# Assume the Most Convenient Case

A useful contest trick, particularly for the AMC.

Sometimes, problems will give some general category, and ask you to find a property that holds true for everything in that category. In such cases, one can simply assume a convenient case in order to “fakesolve” the problem.

The best way of demonstrating this is with examples:

### Some Random Puzzle from AoPS:

Five rectangles. The tilted black rectangle has area 16. What’s the shaded area?

### Solution:

The problem gives no conditions on the rectangles, so we can simply assume all the rectangles are squares. Then, we have the following diagram:

By inspection, this yields an answer of \(\boxed{16}\).

### 2021 AMC 12B Problem 16 / AMC 10B Problem 18:

Let \(g(x)\) be a polynomial with leading coefficient \(1,\) whose three roots are the reciprocals of the three roots of \(f(x)=x^3+ax^2+bx+c,\) where \(1<a<b<c.\) What is \(g(1)\) in terms of \(a,b,\) and \(c?\)

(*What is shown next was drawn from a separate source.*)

PdPt₆Al (P4/mmm, No. 123) by r²SCAN -> dNN(Pt–Al) 2.72 Å, dNN(Pt–Pt) 2.72 Å, dNN(Pd–Pt) 2.77 Å
IrPd4Zn5 (P4/mmm) by r²SCAN -> theoretical band-gap energy 0.00 eV
Pd2BiSb (Pbcm) by HSE06 -> theoretical Eg (with SOC) 0.00 eV
Mn₂Rh₅ZnB₂ (P4/mbm, No. 127) by r²SCAN -> dNN(Rh–B) 2.12 Å, dNN(Rh–Zn) 2.55 Å, dNN(Mn–B) 2.56 Å
NiRu2Ir3 (P21/m) by r²SCAN -> nickel electric field gradient (Vzz) 1.78 ×10²¹ V/m², Ni quadrupolar asymmetry parameter ηQ 0.49, magnitude of e²qQ/h at the Ni site 6.97 MHz, maximum nickel nuclear quadrupole resonance (NQR) frequency 3.62 MHz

\[ \textbf{(A) }\frac{1+a+b+c}c \qquad \textbf{(B) }1+a+b+c \qquad \textbf{(C) }\frac{1+a+b+c}{c^2}\qquad \textbf{(D) }\frac{a+b+c}{c^2} \qquad \textbf{(E) }\frac{1+a+b+c}{a+b+c} \]

### Solution:

Because the problem doesn’t specify what the coefficients of the polynomial actually are, we can just plug in any arbitrary polynomial that satisfies the constraints. Let’s take \(f(x) = (x+5)^3 = x^3+15x^2+75x+125\). Then \(f(x)\) has a triple root of \(x = -5\). Then \(g(x)\) has a triple root of \(-\frac{1}{5}\). Because \(g(x)\) is monic, we have \(g(x) = \left(x+\frac{1}{5}\right)^3 = x^3 + \frac{3}{5} x^2 + \frac{3}{25} x + \frac{1}{125} = \frac{125x^3+75x^2+15x+1}{125}\). We can see that this is \(\frac{1+a+b+c}{c}\), which is answer choice \(\boxed{(A)}\).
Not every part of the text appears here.